People vs Bayya (GR 127845)

Facts: For automatic review here is a judgment handed down by Branch 16 1 of the Regional Trial Court in Ilagan, Isabela, finding appellant Lodrigo Bayya guilty of incestuous rape and sentencing him to the ultimate penalty of DEATH. 

Filed on October 9, 1995 by Asst. Provincial Prosecutor Pacifico Paas and docketed as Criminal Case No. 2467, the accusatory portion of the Information indicting appellant, alleges: 

That on or about the year 1994 and for sometimes (sic) thereafter in the municipality of Burgos, province of Isabela, Philippines and within the jurisdiction of this Honorable Court, the said accused armed with a knife, did then and there, willfully, unlawfully and feloniously, by means of force, intimidation and with lewd designs, have carnal knowledge with his own daughter ROSIE S. BAYYA for several times against the latters (sic) will and consent. 


Issue: Whether or not Lodrigo Bayya should be charged with the crime of Simple Rape or under the RA 7659. 

Held: A careful perusal of the Information indicting appellant reveals a crucial omission in its averments of the minority of the victim, Rosie S. Bayya. It is thus imperative that the Information filed with the trial court be complete — to the end that the accused may suitably prepare his defense. Corollary to this, an indictment must fully state the elements of the specific offense alleged to have been committed as it is the recital of the essentials of a crime which delineates the nature and cause of accusation against the accused. 
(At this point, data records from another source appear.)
O 5.617 0.774 20.172

O in place of one Ag atom (Ag11Au4Ca8O33Zr8, charge -3), loosely relaxed in r2SCAN:
64
Lattice="4.7939 -6.8539 5.5525 4.7939 6.8539 5.5525 -3.476 0 11.0523" pbc="T T T"
O 0.505 0.695 2.086
Au 2.382 -2.402 2.794
O -0.547 -0.692 4.89
Zr 4.755 -5.994 5.542
Ca 4.677 -2.577 5.584
Ag 1.417 -0.722 5.602
Ag 1.38 2.315 5.602
Ca 4.679 4.258 5.604
Zr 4.809 0.886 5.666
O 3.485 -4.475 6.104
O 3.398 2.353 6.079
O 3.394 -0.738 6.29
O -1.411 0.723 7.569
O 5.134 0.737 7.68
O 5.239 -2.331 7.866
O 5.22 4.421 7.884
Ag 0.584 0.714 8.212
Zr 3.932 -0.796 8.349
Ca 4.044 -4.265 8.374
Au 0.699 -2.439 8.427
Au 7.193 -2.39 8.352
Ca 3.885 2.572 8.357
Zr 3.96 6.051 8.39
O 2.666 -2.402 8.843
O 2.644 4.469 8.846
O 2.531 0.723 9.043
O 4.336 -0.678 10.425
O -2.207 -0.799 10.477
O 4.194 -4.527 10.613
O 4.305 2.359 10.624
Zr 2.547 -5.972 10.991
Zr 2.97 0.88 11.124
Ca 3.157 -2.578 11.163
Ag -0.243 -1.011 11.173
Ag 6.276 -0.732 11.213
Ag 6.279 2.39 11.203
Ag -0.254 2.59 11.214
Ca 3.135 4.277 11.187
O 1.755 2.431 11.634
O 1.781 -4.19 11.78
O 1.742 -0.75 11.821
O 8.269 -0.723 11.842
O 3.416 0.738 13.172
O 3.521 -2.324 13.511
O 3.539 4.431 13.529
Ag 5.506 0.837 13.637
Ca 2.233 -4.276 13.937
Au 5.482 -2.37 13.944
Zr 2.161 -0.816 13.914
Ag -1.044 0.75 13.854
Ca 2.204 2.593 13.926
Zr 2.168 6.044 13.916
O 0.861 -2.377 14.335
O 7.558 0.785 14.35
O 0.862 4.436 14.375
O 0.887 0.763 14.576
O 5.481 0.757 15.912
O 2.492 -0.763 15.986
O 2.562 -4.423 16.233
O 2.518 2.432 16.207
Ag 4.503 -1.159 16.73
Ag 4.543 2.805 16.715
O 6.559 -0.975 17.497
O 5.737 0.723 20.152

O in place of one Ag atom (Ag11Au4Ca8O33Zr8, charge -2, atomic moments summing to 0.9 μB), loosely relaxed in r2SCAN:
64
Lattice="4.7939 -6.8539 5.5525 4.7939 6.8539 5.5525 -3.476 0 11.0523" pbc="T T T"
O 0.485 0.701 2.105
Ag 2.425 0.755 2.813
O -0.52 -0.695 4.891
Zr 4.751 -5.995 5.549
Ca 4.676 -2.588 5.582
Ag 1.437 -0.733 5.607
Ag 1.387 2.305 5.602
Ca 4.651 4.259 5.58
Zr 4.809 0.883 5.663
O 3.478 -4.485 6.109
O 3.404 2.348 6.064
O 3.414 -0.743 6.283
O -1.401 0.725 7.556
O 5.145 0.726 7.672
O 5.227 -2.362 7.867
O 5.222 4.425 7.861
Ag 0.594 0.71 8.217
Au 7.187 -2.399 8.323
Zr 3.94 -0.801 8.348
Ca 3.995 -4.28 8.375
Au 0.694 -2.417 8.4
Ca 3.899 2.562 8.351
Zr 3.976 6.037 8.396
O 2.655 -2.4 8.842
O 2.65 4.465 8.842
O 2.54 0.721 9.038
O 4.34 -0.683 10.424
O -2.209 -0.808 10.457
O 4.187 -4.534 10.636
O 4.307 2.358 10.626
Zr 2.627 -5.952 11.027
Ag -0.245 -0.959 11.147
Zr 2.971 0.883 11.113
Ca 3.159 -2.559 11.158
Ag 6.279 -0.729 11.207
Ag 6.274 2.384 11.212
Ag -0.25 2.563 11.218
Ca 3.139 4.273 11.176
O 1.76 2.434 11.638
O 1.768 -4.199 11.767
O 1.732 -0.752 11.807
O 8.266 -0.72 11.853
O 3.422 0.726 13.169
O 3.526 -2.325 13.501
O 3.53 4.455 13.508
Ag 5.485 0.753 13.679
Au -1.088 -2.407 13.81
Au 5.488 -2.374 13.933
Zr 2.152 -0.821 13.899
Ca 2.222 2.592 13.925
Zr 2.161 6.043 13.91
Ca 2.26 -4.271 13.952
O 0.862 -2.392 14.319
O 0.861 4.445 14.328
O 7.496 0.743 14.434
O 0.895 0.76 14.578
O 2.519 -0.77 15.977
O 5.357 0.904 16.036
O 2.565 -4.432 16.239
O 2.542 2.442 16.226
Ag 4.521 -1.105 16.709
Ag 4.536 2.764 16.82
O 6.554 -0.914 17.426
O 5.753 0.729 20.147

O in place of one Ca atom (Ag12Au4Ca7O33Zr8, charge -2), loosely relaxed in r2SCAN:
64
Lattice="4.7939 -6.8539 5.5525 4.7939 6.8539 5.5525 -3.476 0 11.0523" pbc="T T T"
O 0.615 0.449 2.059
Au 2.369 -2.425 2.813
O -0.426 -0.757 4.88
O 3.409 -4.381 5.301
Zr 4.825 -5.961 5.644
Ag 1.544 -0.791 5.572
Zr 4.838 0.875 5.611
Ag 1.564 2.404 5.606
Ca 4.827 4.29 5.621
Ca 4.873 -2.62 5.732
O 3.552 2.403 6.018
O 3.52 -0.729 6.254
O 3.83 -4.454 6.745
O -1.336 0.728 7.653
O 5.2 0.807 7.67
O 5.376 -2.121 7.931
O 5.192 4.402 7.926
Au 0.613 -2.332 8.34
Zr 3.9 -0.868 8.347
Ag 0.637 0.777 8.312
Ca 3.827 2.59 8.312
Ag 7.185 0.764 8.355
Zr 3.941 6.085 8.359
O 2.604 4.474 8.767
O 2.521 -2.212 8.851
O 2.593 0.76 9.033
O -2.163 -0.723 10.405
O 4.345 -0.693 10.435
O 4.191 2.424 10.6
Ag 6.185 2.473 10.738
O 4.385 -4.51 10.821
Ca 3.127 -2.642 11.02
Zr 3.075 -5.95 11.064
Ag -0.197 -0.82 11.093
Ag 6.313 -0.739 11.121
Zr 2.996 0.853 11.1
Ag -0.215 2.385 11.091
Ca 2.963 4.292 11.075
O 1.778 -4.441 11.579
O 1.74 2.382 11.645
O 1.762 -0.771 11.804
O 8.272 -0.689 11.818
O 3.487 0.709 13.173
O 3.48 -2.424 13.404
O 3.474 4.441 13.357
Ag -0.976 0.659 13.84
Ca 2.112 -4.282 13.863
Au 5.444 -2.418 13.865
Zr 2.196 -0.879 13.877
Ag 5.428 0.681 13.913
Ca 2.231 2.572 13.887
Zr 2.204 6.022 13.88
O 0.86 -2.358 14.34
O 0.953 4.422 14.387
O 7.34 0.579 14.65
O 0.953 0.731 14.57
O 2.635 -0.754 15.954
O 2.625 -4.473 16.096
O 2.625 2.402 16.156
Ag 4.601 2.434 16.639
Ag 4.586 -0.763 16.681
O 6.539 -0.723 17.38
Au 3.806 -2.304 19.449
O 5.687 0.668 20.099

O in place of one Ca atom (Ag12Au4Ca7O33Zr8, charge -4), loosely relaxed in r2SCAN:
64
Lattice="4.7939 -6.8539 5.5525 4.7939 6.8539 5.5525 -3.476 0 11.0523" pbc="T T T"
O 0.426 0.539 2.179
Au 2.308 -2.437 2.687
Ag 2.376 0.687 2.833
O -0.53 -0.727 4.78
Ag 1.445 2.4 5.463
Ca 4.563 4.227 5.493
Ag 1.427 -0.723 5.553
Zr 4.759 0.813 5.578
O 3.372 -4.821 5.973
O 3.411 2.328 6.057
O 3.373 -0.601 6.309
O -1.134 0.753 7.269
O 5.193 0.785 7.654
O 5.126 4.4 7.845
Ca 4.245 -4.129 7.983
O 5.336 -2.119 8.247
Ag 0.689 0.869 8.217
Zr 3.819 6.001 8.241
Au 0.697 -2.344 8.28
Zr 3.884 -0.807 8.31
Ca 3.869 2.586 8.34
Ag 7.152 0.779 8.377
Au 7.314 -2.211 8.475
O 2.656 -2.42 8.72
O 2.536 4.409 8.829
O 2.581 0.786 9.049
O -1.647 1.139 9.661
O 4.277 -4.415 10.407
O 4.257 -0.632 10.452
O -2.253 -1.032 10.562
O 4.236 2.48 10.637
Zr 2.951 -5.911 10.933
Ca 3.06 -2.549 11.033
Ag 6.266 -0.723 11.075
Zr 2.954 0.945 11.12
Ag 6.237 2.284 11.079
Ca 2.942 4.375 11.144
Ag -0.272 -0.865 11.189
O 1.735 -4.362 11.571
O 1.701 2.467 11.639
Ag -0.372 2.609 11.666
O 8.223 -0.797 11.792
O 1.727 -0.683 11.779
O 3.416 0.776 13.183
O 3.454 -2.375 13.369
O 3.542 4.561 13.397
Ag 5.402 0.764 13.763
Ca 2.121 -4.217 13.875
Au 5.399 -2.412 13.854
Zr 2.131 -0.849 13.912
Ca 2.22 2.683 13.906
Zr 2.449 6.298 14.037
O 0.798 -2.329 14.094
O 1.025 4.599 14.25
O 7.348 0.726 14.436
O 0.867 0.767 14.543
O 2.678 -0.594 15.881
O 2.516 2.412 16.174
Zr 1.562 -5.919 16.628
Ag 4.563 -0.693 16.747
Ag 4.503 2.516 16.707
O 2.386 -4.22 17.287
O 6.535 -0.597 17.387
O 5.627 0.738 20.058

O in place of one Ca atom (Ag12Au4Ca7O33Zr8, charge -1, atomic moments summing to 0.9 μB), loosely relaxed in r2SCAN:
64
Lattice="4.7939 -6.8539 5.5525 4.7939 6.8539 5.5525 -3.476 0 11.0523" pbc="T T T"
O 0.618 0.455 2.057
Au 2.359 -2.407 2.83
O -0.421 -0.747 4.88
O 3.424 -4.375 5.282
Zr 4.832 -5.971 5.644
Ag 1.543 -0.775 5.574
Zr 4.838 0.873 5.606
Ag 1.561 2.373 5.628
Ca 4.823 4.294 5.622
Ca 4.879 -2.607 5.73
O 3.549 2.401 6.014
O 3.515 -0.723 6.257
O 3.802 -4.451 6.728
O -1.334 0.726 7.657
O 5.206 0.802 7.672
O 5.371 -2.134 7.938
O 5.19 4.409 7.935
Zr 3.895 -0.863 8.347
Ag 7.188 0.741 8.342
Ag 0.638 0.772 8.31
Ca 3.82 2.592 8.31
Au 0.608 -2.307 8.354
Zr 3.934 6.094 8.358
O 2.515 -2.211 8.849
O 2.604 4.479 8.766
O 2.592 0.759 9.033
O -2.161 -0.718 10.408
O 4.351 -0.693 10.434
O 4.22 2.419 10.602
Ag 6.215 2.432 10.665
O 4.39 -4.507 10.845
Ca 3.126 -2.642 11.022
Zr 3.072 -5.949 11.067
Ag -0.195 -0.819 11.091
Ag 6.308 -0.728 11.13
Zr 3.003 0.851 11.102
Ag -0.21 2.354 11.081
Ca 2.981 4.294 11.076
O 1.768 -4.439 11.578
O 1.744 2.386 11.627
O 1.761 -0.767 11.804
O 8.265 -0.679 11.819
O 3.484 0.71 13.173
O 3.483 -2.422 13.41
O 3.476 4.439 13.368
Ag -0.971 0.633 13.828
Ca 2.117 -4.28 13.863
Au 5.445 -2.413 13.867
Zr 2.199 -0.879 13.878
Ag 5.42 0.671 13.923
Ca 2.221 2.573 13.884
Zr 2.205 6.021 13.879
O 0.851 -2.355 14.343
O 0.942 4.428 14.385
O 0.945 0.729 14.571
O 7.335 0.582 14.653
O 2.642 -0.748 15.956
O 2.628 -4.473 16.105
O 2.625 2.406 16.16
Ag 4.597 2.411 16.638
Ag 4.591 -0.763 16.681
O 6.542 -0.725 17.382
Au 3.797 -2.278 19.464
O 5.679 0.665 20.099

O in place of one Ca atom (Ag12Au4Ca7O33Zr8, charge -3, atomic moments summing to 0.9 μB), relaxed in r2SCAN:
64
Lattice="4.7939 -6.8539 5.5525 4.7939 6.8539 5.5525 -3.476 0 11.0523" pbc="T T T"
O 0.446 0.572 2.161
Ag 2.381 0.666 2.858
O -0.532 -0.729 4.795
Ag 1.483 2.379 5.506
Ca 4.654 4.255 5.512
Ag 1.435 -0.755 5.558
Zr 4.786 0.812 5.591
O 3.368 -4.806 5.966
O 3.464 2.366 6.043
O 3.376 -0.576 6.317
O -1.292 0.724 7.447
O 5.237 0.759 7.665
O 5.143 4.442 7.838
Ca 4.132 -4.156 8.066
Zr 3.82 6.025 8.236
Au 0.671 -2.392 8.258
O 5.28 -2.165 8.309
Zr 3.867 -0.801 8.315
Ag 0.6 0.823 8.323
Ca 3.903 2.581 8.318
Ag 7.222 0.798 8.408
Au 7.244 -2.282 8.457
O 2.621 -2.414 8.741
O 2.562 4.424 8.771
O 2.564 0.793 9.024
O -1.392 1.517 10.036
O -2.236 -0.925 10.385
O 4.302 -4.449 10.482
O 4.262 -0.618 10.456
O 4.229 2.457 10.613
Zr 2.988 -5.927 10.985
Ca 3.062 -2.551 11.047
Ag -0.256 -0.864 11.066
Ag 6.28 -0.678 11.089
Zr 2.927 0.932 11.101
Ag 6.233 2.311 11.051
Ca 2.938 4.307 11.072
O 1.759 -4.4 11.589
O 1.642 2.45 11.622
Ag -0.479 2.735 11.629
O 8.27 -0.755 11.767
O 1.712 -0.701 11.757
O 3.422 0.756 13.157
O 3.514 4.483 13.338
O 3.474 -2.352 13.361
Au -1.147 -2.428 13.715
Au 5.42 -2.38 13.82
Ag 5.404 0.784 13.785
Ca 2.224 -4.216 13.917
Zr 2.108 -0.862 13.887
Ca 2.228 2.602 13.89
Zr 2.267 6.093 13.882
O 0.815 -2.373 14.069
O 0.957 4.497 14.205
O 0.868 0.762 14.546
O 7.367 0.772 14.468
O 2.658 -0.607 15.858
O 2.551 2.414 16.166
Zr 1.56 -5.872 16.646
Ag 4.534 -0.777 16.689
Ag 4.54 2.481 16.687
O 2.275 -4.073 17.294
O 6.501 -0.684 17.331
O 5.761 0.781 20.087

O in place of one Zr atom (Ag12Au4Ca8O33Zr7, charge -2), loosely relaxed in r2SCAN:
64
Lattice="4.7939 -6.8539 5.5525 4.7939 6.8539 5.5525 -3.476 0 11.0523" pbc="T T T"
O 0.498 0.616 2.529
Au 2.378 -2.422 2.821
Ag 2.457 0.721 2.902
O -0.495 -0.781 4.909
O 4.769 -5.209 5.545
Ag 1.482 -0.756 5.54
Ca 4.793 -2.394 5.551
Ag 1.524 2.448 5.558
O 3.653 -4.329 5.992
O 3.517 2.443 6.023
O 3.461 -0.67 6.225
O 5.152 0.745 7.636
O -1.317 0.77 7.607
O 5.242 -2.329 7.831
O 5.232 4.406 7.877
Au 0.677 -2.451 8.241
Ca 4.127 -4.35 8.307
Zr 3.863 -0.85 8.308
Ag 0.641 0.728 8.27
Ca 3.869 2.606 8.306
Zr 3.932 6.038 8.266
O 2.644 -2.454 8.734
O 2.582 4.408 8.85
O 2.591 0.715 9.003
O -1.982 -0.949 10.2
O 4.316 -0.763 10.357
O 4.342 -4.458 10.605
O 4.376 2.322 10.577
Ag 6.467 2.269 10.783
Ag -0.145 -0.864 11.035
Zr 3.059 -6.022 11.075
Ca 3.057 -2.631 11.079
Ag 6.248 -0.858 11.126
Zr 3.055 0.874 11.079
Ca 3.037 4.243 11.071
Ag -0.382 2.236 11.412
O 1.777 -4.456 11.549
O 1.722 2.314 11.579
O 1.788 -0.76 11.793
O 8.089 -0.952 11.95
O 3.523 0.707 13.151
O 3.531 4.407 13.286
O 3.465 -2.455 13.426
Ca 1.99 -4.35 13.849
Zr 2.24 -0.852 13.843
Ca 2.251 2.604 13.846
Au 5.434 -2.45 13.908
Ag 5.477 0.728 13.872
Zr 2.181 6.035 13.883
O 0.869 -2.332 14.324
O 0.883 4.405 14.269
O 0.963 0.75 14.521
O 7.433 0.776 14.544
O 2.647 -0.676 15.922
O 2.601 2.437 16.129
O 2.43 -4.351 16.178
Ag 4.619 -0.742 16.623
Zr 1.321 0.964 16.605
Ag 4.595 2.452 16.591
Ca 1.317 4.418 16.601
O 6.598 -0.767 17.24
Au 3.736 -2.419 19.321
Ag 3.656 0.728 19.258
O 5.62 0.617 19.619

O in place of one Zr atom (Ag12Au4Ca8O33Zr7, charge -4), loosely relaxed in r2SCAN:
64
Lattice="4.7939 -6.8539 5.5525 4.7939 6.8539 5.5525 -3.476 0 11.0523" pbc="T T T"
O 0.472 0.689 2.074
O -0.486 -0.729 4.827
Ag 1.498 -0.714 5.428
Ag 1.58 2.461 5.528
Ca 4.676 -2.482 5.611
Zr 4.79 0.87 5.612
O 3.457 -0.593 5.855
O 3.51 -4.493 6.022
O 3.555 2.499 6.027
O 5.651 -2.99 7.488
O 5.425 0.979 7.48
O -1.314 0.77 7.565
O 5.246 4.464 7.908
Ca 4.049 -4.224 8.312
Ag 0.61 0.859 8.313
Ca 3.945 2.482 8.309
Zr 3.932 6.013 8.299
Au 0.385 -2.772 8.397
O 3.147 -2.203 8.709
O 2.628 4.468 8.707
O 2.143 -3.247 9.112
O 2.43 1.031 9.145
O -2.116 -0.671 10.331
O 4.38 -4.481 10.622
O 4.338 2.502 10.593
O 4.439 -0.551 10.822
Zr 3.024 -5.913 11.041
Ca 3.21 -2.448 10.983
Ag -0.17 -0.717 11.047
Zr 3.079 0.892 11.007
Ca 2.97 4.29 11.011
Ag 6.314 2.448 11.102
Ag -0.21 2.497 11.09
Ag 6.394 -0.701 11.22
O 1.778 -4.44 11.609
O 1.766 2.48 11.636
O 1.768 -0.716 11.759
O 8.385 -0.732 11.773
O 3.454 0.805 13.229
O 3.405 4.568 13.244
O 3.503 -2.348 13.374
Ca 2.199 -4.194 13.817
Au -1.057 -2.384 13.831
Au 5.453 -2.385 13.836
Zr 2.201 -0.751 13.83
Ag 5.449 0.828 13.833
Ag -1.038 0.879 13.811
Ca 2.167 2.638 13.836
Zr 2.159 6.087 13.823
O 0.897 -2.352 14.274
O 0.973 4.563 14.429
O 7.434 0.705 14.522
O 0.929 0.792 14.454
O 2.623 -0.726 15.886
O 2.618 -4.442 16.019
O 2.636 2.452 16.037
Zr 1.397 -5.911 16.616
Ag 4.546 -0.78 16.643
Ag 4.598 2.431 16.59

The Court held recently that to sustain a conviction under Article 335 of the Revised Penal Code as amended by Republic Act No. 7659, the prosecution must allege and prove the basic elements of: 1) sexual congress; 2) with a woman; 3) by force and without consent, and in order to warrant the imposition of the death penalty, the additional elements that 4) the victim is under 18 years of age at the time of the rape; and 5) the offender is a parent (whether legitimate, illegitimate or adopted) of the victim. 

In the case under scrutiny, the information does not allege the minority of the victim, although the same was proven during the trial as borne by the records. The omission is not merely formal in nature since doctrinally, an accused cannot be held liable for more than what he is indicted for. It matters not how conclusive and convincing the evidence of guilt may be, but an accused cannot be convicted of any offense, not charged in the Complaint or information on which he is tried or therein necessarily included. He has a right to be informed of the nature of the offense with which he is charged before he is put on trial. To convict an accused of an offense higher than that charged in the Complaint or information on which he is tried would constitute unauthorized denial of that right. 

The Information under consideration charges nothing more than simple rape defined and penalized in the first and second paragraphs of Article 335 of the Revised Penal Code, that is — having carnal knowledge of a woman by means of force and intimidation and against her will. The additional allegation that the offender is a parent of the offended party can only be deemed a generic aggravating circumstance.